Although, we understand journalism needs a good ‘story’, we should say that we have not stated that it is possible to spot Psychopaths on twitter; in fact, at this time (25 July 2012) our study and its results are yet to be published.

This sort of press coverage of social media personality studies is an issue we highlight in both the talk and the soon-to-be published paper.  Our concern is that such media stories can give support to people who may vet potential employees, for instance, based on their social media activity, including Twitter (the 2012 Jobvite survey suggests a lot of hiring managers do that, despite issues with discrimination and privacy).  The debate is welcome to get society thinking about how certain groups may be using our personal information on the web, but reality is of course a little more complicated.

While there are some fascinating relationships between language and personality traits (relationships which support other studies on linguistics and personality), the practical uses of knowing about these relationships is, in our opinion, not yet understood well enough to support assertions like those used in the Fox headline.

Our research suggests that social media profiling can provide an advantage to determining personality types (and not just Psychopathy); certainly more than the toss of a coin provides.
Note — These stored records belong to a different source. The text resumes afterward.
Calculated properties

formula & symmetry & case & method & remark & electron affinity (EA) [eV] & lab value \\
\hline
scheelite-type CaMoO4 & I41/a & (001) surface, 8.5 Å film & GGA-PBEsol & - & 4.10 & - \\
Al2GaB3N6 & P31m & (10-10) surface, 4.3 Å film & r²SCAN & - & 2.78 & - \\
monoclinic Ca$_{2}$O$_{6}$PbSn(0 1 0) surface & No. 14 & 11.6 Å thick & r²SCAN & - & 5.10 & - \\
monoclinic GaKSe$_{2}$(0 0 1) surface & No. 15 & 21.4 Å thick & r²SCAN+rVV10 & - & 2.65 & - \\
monoclinic BiGaSb$_{2}$Te$_{6}$ & No. 8 & two-dimensional (2D) nanosheet, 1-layer & HSE03 & - & 4.32 & - \\
orthorhombic In₃GaAlSb₅ & Imm2 & (1 0 0)-oriented surface, 4.5 Å thick layer & GGA-PBEsol & - & 3.94 & - \\
monoclinic GeSi$_{2}$Sn$_{3}$(0 1 0) surface & No. 8 & H-terminated 4.2 Å slab & HSE & - & 2.84 & - \\
Cs2SrSn2S4 & C2/m & (110) surface, 7.9 Å film & rSCAN & - & 2.34 & - \\
hexagonal I$_{7}$Ta$_{3}$Te & No. 186 & two-dimensional (2D) nanosheet, 2 ML & DFT-LDA & doubtful & 5.31 & - \\
SrCa5O6 & C2/m & (010) surface, 5.1 Å film & r²SCAN & - & 1.66 & - \\
orthorhombic Al$_{2}$In$_{3}$N$_{2}$P$_{3}$(0 1 0) surface & No. 44 & 5.8 Å thick & HSE & - & 4.23 & - \\
trigonal AsIn$_{4}$N$_{3}$(11$\bar{2}$0) surface & No. 156 & 3.7 Å thick & r²SCAN+D3(BJ)-ATM & - & 3.86 & - \\
orthorhombic KNa$_{2}$P(1 0 0) surface & No. 59 & 9.8 Å thick & r²SCAN+rVV10 & - & 2.69 & - \\
TlSe-type InGaSe2 & I4/mcm & (100) surface, 4.0 Å film & GGA-PBEsol & - & 5.22 & - \\
Mg2ZnSSe2 & Cmc21 & (100) surface, 18.5 Å film & GGA-PBEsol & - & 3.56 & - \\
monoclinic Al$_{5}$As$_{2}$P$_{2}$Sb(0 1 0) surface & No. 8 & 4.0 Å thick & optB86b-vdW & - & 3.80 & - \\
orthorhombic AsBiS$_{3}$(0 0 1) surface & No. 62 & 13.0 Å thick & GGA-PBEsol & - & 4.48 & - \\
orthorhombic BiO$_{3}$V(1 0 0) surface & No. 62 & 8.4 Å thick & LDA+U & - & 3.95 & - \\
orthorhombic BaSiSr(1 0 0) surface & No. 62 & 16.8 Å thick & HSE & - & 1.48 & - \\
rhombohedral GdOPZn(11$\bar{2}$0) surface & No. 166 & 3.9 Å thick & HSE & - & 2.48 & - \\
HfS$_{9}$SeSn$_{4}$ & - & two-dimensional (2D) nanosheet & N12-SX & - & 5.28 & - \\
AlPS4 & C2/m & sheet, 3 layers & BLYP+D3 & - & 3.39 & - \\
monoclinic zirconium dioxide(0 1 0) surface & No. 12 & 16.3 Å thick & vdW-DF3-opt1 & - & 2.90 & ZrO2 (phase not stated): electron affinity = 2.4 eV \\
monoclinic GeMg$_{2}$O$_{6}$Si(0 1 0) surface & No. 14 & 10.1 Å thick & PBEsol+D3(BJ) & - & 3.42 & - \\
Computed values

When In3AlP4 (space group #111) (ε_biaxial = -2.4%, strain plane (001)) is calculated with r2SCAN+rVV10, the computed largest gap near E_F is 1.775 eV and the computed HOMO-LUMO gap is 1.775 eV. In the lab, In3AlP4 (alloy, P63mc) shows a band gap of 2.05 eV (nanostructure, 300 K, cathodoluminescence).
We ran DFT (PBE) on the (010) surface of PtNiGeSi (space group Pmc21) (5.9 Å film) and found that its work function Φ is 4.50 eV.
When an AgCoAl(1 0 0) slab (space group #107) (5.8 Å thick film) is calculated with DFT (PBE), the work function Φ is 4.16 eV.
When a MgZnSSe(11-20) slab (space group #156) (6.0 Å thick film) is calculated with PBE0@PBE, the electron affinity (EA) is 2.70 eV.
We ran DFT (PBE) on Nb3SbO10 (space group #8) (remark: doubtful) and found that its hole eff. mass (directional harmonic avg.) is 1.573 m_0.
We ran PET-OMat-S (machine-learned potential) on the C_{i}^× defect in ThAl3 (space group #194) (in the thorium-rich limit, using a cell of 24 atoms) and found that its energy of formation is 0.94 eV.
When the Va_{N}^× defect in Nb3CN2 (space group #187) (24-atom supercell, elemental reference states) is calculated with MACE-MPA-0 (machine-learned potential), the energy of formation is 2.90 eV.
We ran DFT (PBEsol) on Co3Ag3Cu3InPd2 (space group #156) and found that its computed bandgap energy is 0.00 eV.
When a neutral Sb-on-In antisite in InGaSb2 (space group P3m1) (36-atom cell) is calculated with DFT (PBEsol) (remark: doubtful), the net spin magnetisation per cell is 0.239 μ_B and the largest atomic spin magnetic moment is 0.029 μ_B.
We ran DFT (PBEsol) on the (100) surface of Tl2FeGeTe4 (space group I-42m) (4.1 Å film) and found that its E_surf is 0.23 J/m^2.
We ran DFT (PBE) on Pd2GeSi (space group #4) and found that its density of states within about 0.2 eV of the Fermi energy is 0.306 states/eV per atom.
We ran DFT (r2SCAN) on the S_{N} defect (next to 1 Al and 5 Sc) in Sc3AlN4 (space group #65) (1 out of 16) and found that its a-axis length is 6.299 angstrom, its b-axis lattice constant is 8.914 angstrom, its lattice constant c is 3.158 angstrom, its average distance from the impurity site to the 6 nearest atoms is 2.390 angstrom and its volume change per atom is 3.414 %.
When BaCuRuAs2 (space group #119) is calculated with MACE-MPA-0 (machine-learned potential), the softest optical mode frequency at q = 0 (negative if unstable) is 66.74 cm^-1.
When TiSiO4 (space group F-43m) is calculated with DFT (r2SCAN) (remark: doubtful: the cell's symmetry or starting geometry may have kept it from a lower structure), the density is 1.893 g/cc and the a-axis length is 7.890 angstrom.
We ran DFT (r2SCAN) on GeSnSi2O8 (space group #10) and found that its m_e* is 0.33 m_0.
When the C_{Si}^× defect in wurtzite SiC (48-site supercell) is calculated with DFT (PBE), the computed largest gap near E_F is 2.322 eV and the computed HOMO-LUMO gap is 2.322 eV. When undoped SiC (2H, P63mc) is measured, the band gap is 3.2 eV.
Calculated properties

| Compound | Space group | System | Functional | Calculated electronic band gap [eV] | measured |
|---|---|---|---|---|---|
| Ba2 Co1 N1 Na1 | P4/mmm | - | HSE06 | 0.0 | - |
| CsReF6 | R-3 | - | r²SCAN | 0.0 | - |
| Al2 In3 N3 P2 | Cm | (010) surface plane, 3.6 Å film | HSEsol | 2.7 | - |
| NaCaClBr2 | Cmcm | - | r²SCAN | 5.0 | - |
| Cu1 Mg1 Sc1 Zn1 | F$\bar{4}$3m | (110) surface plane, 6.8 Å film | PBEsol | 0.0 | - |
| Cu2HfP2 | P-3m1 | - | HSE06 | 0.0 | - |
| Mo2 S1 Se2 Te1 | Cm | two-dimensional crystal, 1 layer | HSE06+D3 | 1.9 | - |
| Ca3Cu6As3SbP2 | P31m | - | r²SCAN | 0.0 | - |
| Ba2 Se1 Te1 | P4/mmm | - | HISS+SOC | 2.4 | - |
| magnesium hafnate | R$\bar{3}$ | - | HSE06 | 6.8 | - |
| La6CO5 | C2/m | (010) surface, 10.9 Å film | r²SCAN | 0.0 | - |
| In4 Pt1 Sr1 | Cmcm | (110) surface plane, 4.4 Å film | HSE06 | 0.0 | - |
| Ga4 Mg5 Zn1 | P4/mmm | (110) surface plane, 7.0 Å film | HSE06 | 0.0 | - |
| Ag2 Ga1 In1 Te4 | I$\bar{4}$2m | - | HISS | 0.9 | AgGa0.5In0.5Te2 (alloy, I-42d): band gap 1.12 eV (film, 295 K, optical absorption edge) |
| Nb5 Ta2 | R$\bar{3}$m | - | HSE06 | 0.0 | - |
| Au2 Ta3 | I4/mmm | (001) surface plane, 7.6 Å film | HSE06 | 0.0 | - |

According to r2SCAN+U, CeRe2O7 [Cmcm, No. 63] has a calculated bandgap of 0.0 eV.
According to r2SCAN+U, K2Fe2O(AsO4)2 [Pnma, No. 62] has a calculated Eg^dir of 1.95 eV.
According to r2SCAN+rVV10, Mn(OH)3·H2O [Pc, No. 7] has a magnetic moment of 0.0 μ_B/atom.
At the HSEsol level, Cs2InSbCl6 [Fm-3m] shows a formation enthalpy of -1.4 eV atom⁻¹.
According to G0W0 with spin-orbit coupling, tolovkite (IrSbS) [P2_13, No. 198] has a calculated bandgap of 1.9 eV.
At the spin-polarised G0W0 from HSE06 (with PBE+U's spin-orbit coupling added) level, ZnMnO2 [I-42d, No. 122] (start: HSE06) shows a SOC-corrected G₀W₀ bandgap (HSE06 starting point) of 2.95 eV and a conduction band edge spin splitting (HSE06+G0W0 with SOC) of 0.00 eV.
According to r2SCAN+rVV10, PbNbS2 [P6_3/mmc, No. 194] has a calculated bandgap of 0.0 eV.
According to DFT (r2SCAN), AgAl3Te5 [P2_1, No. 4] has a mean atomic volume of 32 Å^3/atom.
At the DFT (PBE) level, Y4Os3Ga5 [Amm2, No. 38] shows a magnetic moment of 0.0 μ_B/atom.
According to DFT (r2SCAN), LaEuIr4 [F-43m, No. 216] has a largest site-resolved magnetic moment of 6.68 μ_B, a magnetization of 0.65 T, a Fermi-level spin polarization magnitude of 65 % and an E(lowest non-FM order) − E(FM) of 21 meV per magnetic atom.
According to DFT (r2SCAN), BaPtBi [P-6m2] has a magnetic moment of 0.0 μ_B/atom.
At the DFT (r2SCAN) level, Li2TeCl6 [P-31m, No. 162] shows a Bader charge on Cl of -0.62 e.
At the hybrid DFT (HSE06) level, BeGaAsTe [Pca2_1, No. 29] shows a calculated bandgap of 2.0 eV.
According to DFT (PBE), FeNbO4 [C2/m] has a mean atomic volume of 13 Å^3/atom. Experiment gives it a volume of 12.11 Å³/atom (diffraction).
At the DFT (r2SCAN) level, Mn2TaSn [Fm-3m, No. 225] shows a calculated bandgap of 0.0 eV.
According to r2SCAN+U, CoTiF6 [R-3, No. 148] has a mean atomic volume of 13 Å^3/atom.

Our initial research shows that social profiling can provide a bigger edge than we expected. However, these edges are not as definitive or concrete as the Fox headline suggests. A question we discuss as part of the talk and paper is whether that advantage is enough to determine something about an individual and if there’s ever a valid case for attempting to do so. We intend to provide a critical examination of that question, including a discussion of possible future uses, such as understanding societal changes.